With regard to the idea of whether you have a right to health care, you have realize what that implies. It's not an abstraction. I’m a physician. That means you have a right to come to my house and conscript me. It means you believe in slavery.
Senator Paul makes one good point. A claim of a right to health care is a claim on someone else's property, skill, and labor. Indeed, a right to health care does imply the ability to "conscript" the service of health care providers. Though public conscription of private property and labor are permissible under our system of constitutional government---purchasing property through the power of eminent domain and a military draft spring to mind---doing so imposes substantial costs on individual freedom and should not be taken lightly or without the involvement of compelling public interests. The burden that a right to health care places on health care providers is, I think, rarely considered by its advocates. Senator Paul is entirely correct to draw attention to it.

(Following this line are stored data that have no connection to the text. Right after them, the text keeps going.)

Relaxed surfaces of Sr4Ba6V6O25 (P3)

Miller indices refer to the conventional cell with roughly a = 10.3 Å, c = 7.7 Å. A slab's termination, or an adsorbate's site, needn't be the most stable one. Unless it was free, the lattice is the bulk crystal's, which may come from another functional.

A (0001) slab (12 Ba, 50 O, 8 Sr and 12 V atoms), relaxed in r2SCAN with the first 39 atoms held:
82
Lattice="10.2707 0 0 -5.1353 8.8947 0 0 0 31.0544" pbc="T T F"
O 7.144 0.884 12.278
O 2.329 2.266 12.278
O 5.933 5.745 12.278
V 6.305 0.228 13.607
O 4.751 0.93 13.583
V 2.18 3.321 13.607
O 7.09 3.65 13.583
O 0.687 4.182 13.564
O 3.565 4.315 13.583
V 6.921 5.346 13.607
O -1.857 6.209 13.564
O 1.17 7.399 13.564
Sr -1.142 2.052 13.66
Sr 3.929 6.88 13.66
Sr -2.787 8.857 13.66
O 0 0 13.873
O 7.084 0.836 15.001
O 2.318 2.341 15.001
O 6.004 5.717 15.001
Ba 5.135 2.965 15.46
Ba 0 5.93 15.595
O -0.815 3.146 16.105
O 2.819 6.616 16.105
O -2.003 8.028 16.105
O 4.202 1.389 17.429
O 6.967 2.944 17.429
O 4.237 4.562 17.429
Ba 7.575 0.163 17.498
Ba 1.489 2.253 17.498
V -1.685 3.49 17.529
V 2.956 5.691 17.529
Ba 6.342 6.479 17.498
V -1.271 8.609 17.529
O 1.458 4.866 17.772
O -1.65 5.199 17.772
O 0.192 7.724 17.772
O -0.869 2.642 18.761
O 3.282 6.821 18.761
O -2.413 8.326 18.761
Ba 0 5.93 8.183
O -0.594 3.337 8.425
O 2.542 6.712 8.425
O -1.948 7.74 8.425
O 4.086 1.309 9.595
O 7.094 2.884 9.595
O 4.226 4.701 9.595
V -1.595 3.446 9.813
V 2.949 5.791 9.813
V -1.354 8.553 9.813
Ba 7.461 0.221 9.902
Ba 1.596 2.323 9.902
Ba 6.349 6.351 9.902
O 1.494 4.919 10.192
O -1.622 5.142 10.192
O 0.128 7.729 10.192
O -0.823 2.471 10.98
O 3.407 6.946 10.98
O -2.584 8.372 10.98
Ba 5.135 2.965 11.658
Sr 0 5.93 11.982
Ba 5.135 2.965 19.469
Sr 0 5.93 19.838
O 7.059 0.987 19.902
O 2.461 2.288 19.902
O 5.887 5.62 19.902
O 0 0 20.984
Sr -1.153 2.018 21.184
O 0.641 3.965 21.209
O -2.022 6.357 21.209
Sr 3.964 6.888 21.184
O 1.381 7.467 21.209
Sr -2.812 8.884 21.184
V 6.369 0.275 21.315
V 2.189 3.241 21.315
V 6.848 5.378 21.315
O 4.774 0.93 21.404
O 7.078 3.67 21.404
O 3.553 4.295 21.404
O 7.193 0.962 22.622
O 2.372 2.185 22.622
O 5.841 5.748 22.622
Ba 5.135 2.965 23.087

A (10-11) slab (12 Ba, 50 O, 8 Sr and 12 V atoms), relaxed in r2SCAN with the first 36 atoms held:
82
Lattice="10.2707 0 0 5.1353 11.7612 0 0 0 28.5523" pbc="T T F"
O 4.751 6.847 12.037
O 8.417 2.929 12.099
Ba 5.135 9.614 12.125
O 12.588 8.842 12.186
O 3.485 1.055 12.412
V 6.305 6.332 12.514
O 9.455 10.173 12.494
O 9.373 0.349 12.569
O 6.594 0.803 12.629
Sr 12.619 6.166 12.728
O 10.271 6.333 12.864
O 7.084 7.704 13.17
Sr 5.135 2.778 13.287
V 8.586 11.365 13.346
O 6.305 5 13.609
O 6.967 10.887 13.628
O 11.068 2.908 13.719
Sr 9.064 4.671 14.022
Ba 11.759 10.409 14.132
O 3.278 4.1 14.388
O 14.472 9.71 14.645
O 9.402 11.53 14.833
V 1.786 3.475 14.985
Ba 10.271 0.454 15.131
O 3.132 7.138 15.119
Ba 7.575 8.828 15.499
O 8.7 2.681 15.641
O 5.822 2.567 15.714
O 11.14 4.668 15.797
V 3.865 8.51 15.816
O 7.464 0.277 15.995
O 7.954 6.07 16.043
O 1.955 2.177 16.077
Ba 5.135 5.218 16.107
V 7.316 1.944 16.31
O 5.327 7.999 16.579
O 5.813 9.778 7.875
O 8.414 10.659 8.696
Sr 14.354 11.281 8.659
O 4.953 4.564 8.971
V 6.899 10.146 9.146
Ba 4.918 7.132 9.343
O 3.258 2.187 9.354
Ba 7.429 3.822 9.819
O 13.752 9.382 9.761
V 4.12 3.461 10.034
O 10.85 9.211 10.039
O 6.018 11.404 10.024
O 7.992 1.061 10.159
O 12.567 6.978 10.195
O 6.937 8.775 10.196
Ba 4.956 0.044 10.295
V 12.363 8.618 10.512
O 5.483 2.704 10.808
O 7.181 5.966 11.065
O 3.133 4.107 11.253
Ba 1.332 1.993 11.38
Sr 9.1 7.86 11.521
V 8.09 1.261 11.906
O 12.945 9.107 16.909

Senator Paul is also completely wrong to equate the conscription of health care providers with slavery. A slave is the property of another person. A slave has no choice in the work he or she does and not control over the conditions under which he or she lives her life. Slaves have no more legal standing than livestock. The creation of a statutory claim on health care services would not make doctors, nurses, physicians assistants, or other health care providers slaves in any reasonable sense of the word. It is silly and politically tone deaf to say so.
Matt Welch expresses some similar thoughts at Reason's Hit & Run Blog.